On Louis de Bernières

A brief life

Born in London in 1954, Louis de Bernières served in the British Army before reading philosophy at the University of Manchester. He taught English in Colombia for several years, an immersion that would deeply colour his most celebrated novel. He settled in Norfolk, where he writes amid a household of animals and music.

On the page

De Bernières is best known for Captain Corelli's Mandolin (1994), a sprawling wartime romance set on the Greek island of Cephalonia that entwines love, fascism, and the folk music of the Mediterranean. His earlier trilogy — The War of Don Emmanuel's Nether Parts, Señor Vivo and the Coca Lord, and The Troublesome Offspring of Cardinal Guzmán — charts the surreal violence of Latin American politics through magic realism. Later novels, including Birds Without Wings (set in the dying Ottoman Empire) and The Dust That Falls from Dreams (following the Great War into the 1920s), continue his fascination with how ordinary lives are swept up by the catastrophes of history.

In their time

Captain Corelli's Mandolin became a bestseller in Britain and abroad, winning the Commonwealth Writers Prize for Best Book and later adapted into a Hollywood film. The early Latin American trilogy earned comparisons to Gabriel García Márquez but was slower to find a wide readership.
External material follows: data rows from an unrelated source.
Simulation summary

1. polar Pca2₁ phase of HfO₂ with 6.25 cat.% Mg and compensating vacancies on 3.12% of O sites, (001) film at 0% biaxial strain, one quasi-random Hf30Mg2O62 cell: DFT (LDA) (remark: not checked against measurements) tr(ε^S)/3 (static, relative) 21.1, out-of-plane static dielectric constant at fixed strain 22.5, ε_∞ (mean) 5.00, static dielectric constant along the long a axis at fixed strain 18.6, ε_22^S (static) 22.2, static dielectric constant parallel to the polarization axis c at constant strain 22.5
2. AlN(10-10), with one OH on each top Al and one H on each top N, after replacing 2.2 OH per nm² by Cl, 0.93 nm² cell: rev-vdW-DF2//r2SCAN+rVV10 (remark: the starting surface has a lower form) vacuum potential energy step change from the unmodified surface, relative to the deep-slab potential 0.59 eV
3. Br-loss channel forming CHI₂⁻ in DEA to gaseous CHBrI₂: ωB97M-V//ωB97X-D3(BJ) (remark: not checked against measurements) reaction threshold energy from thermochemistry at 0 K 0.55 eV
4. splitting of an adsorbed C₂H₂ molecule into 2 CH adspecies on Ni(111): r2SCAN+rVV10//rev-vdW-DF2 (remark: not checked against measurements) surface reaction energy ΔE, each adsorbate in its own cell 0.52 eV
5. gas-phase dissociative electron attachment e⁻ + GeMe3(O2CH) → GeMe2(O2CH) + CH3⁻: ωB97M-V//ωB97X-D3(BJ) (remark: not checked against measurements) reaction threshold energy from thermochemistry at 0 K 3.43 eV
6. the reaction SiCl2F* → SiClF* + Cl* on Ni/Si-terminated NiSi(111): rev-vdW-DF2 transition-state Si–Cl bond length for the bond being broken 3.07 Å, magnitude of the TS imaginary frequency with the slab atoms held fixed 43 cm⁻¹, net charge on the adsorbate at the saddle point (Bader partitioning) -0.48 e, zero-point vibrational energy correction to the forward reaction barrier -0.02 eV
7. C40 NbSi₂: r2SCAN + spin-orbit coupling (remark: not checked against measurements) Sharvin conductance per unit area through the (0001) plane 0.347 ×10¹⁵ S/m², Sharvin conductance per unit area through the (101̄0) plane 0.353 ×10¹⁵ S/m², Sharvin conductance per unit area through the (112̄0) plane 0.364 ×10¹⁵ S/m², Sharvin conductance per unit area through the (101̄1) plane 0.378 ×10¹⁵ S/m², orientation-averaged ballistic conductance per unit area 0.371 ×10¹⁵ S/m²
8. F at the coherent interface of W(001) with TiN(001), substituting on the most compressed W site, one solute atom per 0.80 nm², matched at 1:1 surface cells, rotated by 0°, TiN strained by 5.9% and 5.9%: DFT-r2SCAN (remark: not checked against measurements; an idealized interface, with no sites tried inside the TiN; a lower, rearranged form isn't counted) E_seg vs. substitutional solute in bulk W (E_seg < 0: segregation favored) -0.62 eV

Computed values

| Compound | Symmetry | Theory | ε2^inter(0.5 eV) | ε2^inter(0.75 eV) | ε2^inter(1 eV) | ε2^inter(1.25 eV) | ε2^inter(1.5 eV) | ε2^inter(2 eV) |
|---|---|---|---|---|---|---|---|---|
| tetragonal CaZrRh2 | No. 123 | r2SCAN meta-GGA | 79 | 54 | 35 | 21 | 17 | 12 |
| monoclinic BiRe2O6 | No. 15 | r2SCAN meta-GGA | 13 | 15 | 14 | 11 | 11 | 5.0 |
{"formula": "Fe1 Ni4 Pd4", "sg": "I4/mmm", "case": "biaxial ε∥ = +3%, (110) plane", "xc": "EAM (force field)", "volume [Å³ per atom]": 13.1}
{"formula": "C6H14Cl2N2O2Zn", "sg": "P-1", "xc": "RS-DDH", "computed band gap [eV]": 7.65}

DFT results

NiAs-type aluminum arsenide / DFT-PBEsol / DOS within ~0.2 eV of E_F: 0.206 states/eV per atom / mean Fermi speed: 6.506 10⁵ m/s / E − E_WZ: 164.5 meV per atom
Hf3ZrN4 (space group C2/m), C2/m order with 46% unlike pairs / DFT-PBEsol / DOS within ~0.4 eV of E_F: 0.286 states/eV per atom / total energy minus that of the C2/m configuration in which 42% of pairs are unlike: 2.933 meV per atom
HfSSe, sheet / DFT-PBEsol (remark: without LO-TO splitting) / highest-frequency Γ mode without LO–TO splitting: 310 cm⁻¹
low quartz (silicon dioxide), +1.2% (0001) biaxial strain / DFT-r2SCAN (remark: doubtful) / harmonic average of the effective mass of holes over crystal directions: 3.346 m_0
HgCdS2 (space group P4/mmm) / PBE+D3(BJ) / DOS within ~0.2 eV of E_F: 0.249 states/eV per atom / mean Fermi speed: 5.215 10⁵ m/s
Pb3SSeTe (space group Imm2) / DFT-PBE / crystal density: 5.700 g cm⁻³ / average nearest-neighbor distance ⟨d_NN⟩: 2.960 Å / unit-cell edge length a: 4.922 Å / unit cell dimension b: 4.934 Å / c-axis lattice parameter: 20.64 Å / average distance from the Pb site to its 4 nearest neighbors: 3.009 Å
ordered Ge0.3Si0.7 (space group Imm2), +0.8% (001) biaxial strain / DFT-PBEsol / unit-cell edge length a: 3.920 Å / unit cell dimension b: 3.922 Å / c-axis lattice parameter: 27.28 Å / crystal density: 3.282 g cm⁻³ / average nearest-neighbor distance ⟨d_NN⟩: 2.378 Å / distance from silicon to the closest atom in its first coordination shell: 2.366 Å
Hf2ZrSiO8 (space group Pmm2) / MACE-MPA-0 (machine-learned potential) / atomic volume: 11.0 Å^3/atom
yttrium ruthenium tin silicide (YRu3SnSi) (space group P-6m2), +1.2% (0001) biaxial strain / RPBE / net magnetic moment μ: 0.11 Bohr magnetons per atom
Ta2Si3C5 (space group R3m) / PET-OMat-S (machine-learned potential) / isotropic shear modulus μ (Hill approximation): 102.0 GPa / Young's modulus (Voigt–Reuss–Hill average): 260.8 GPa / elastic stiffness c11: 369.2 GPa / elastic stiffness c12: 93.30 GPa / elastic stiffness c13: 101.0 GPa / elastic stiffness c33: 441.3 GPa
Cr2PbGeI2, ultrathin sheet, ε_biax = +0.5% in plane / DFT-PBEsol / calculated band-gap energy: 0.00 eV
W6ZnSiSe6 (space group P-6) / PET-OMAD-S (machine-learned potential) / atomic volume: 18.4 Å^3/atom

Critics have sometimes charged his later novels with sentimentality, but his reputation as a humane storyteller who bridges comedy and tragedy remains secure.

The afterlife

De Bernières stands as a key figure in the resurgence of accessible literary fiction that draws on historical catastrophe without sacrificing narrative momentum. Corelli's Mandolin continues to be taught in schools and universities, and his work is frequently cited by younger British novelists writing about war and displacement. His archive was acquired by the British Library in 2022.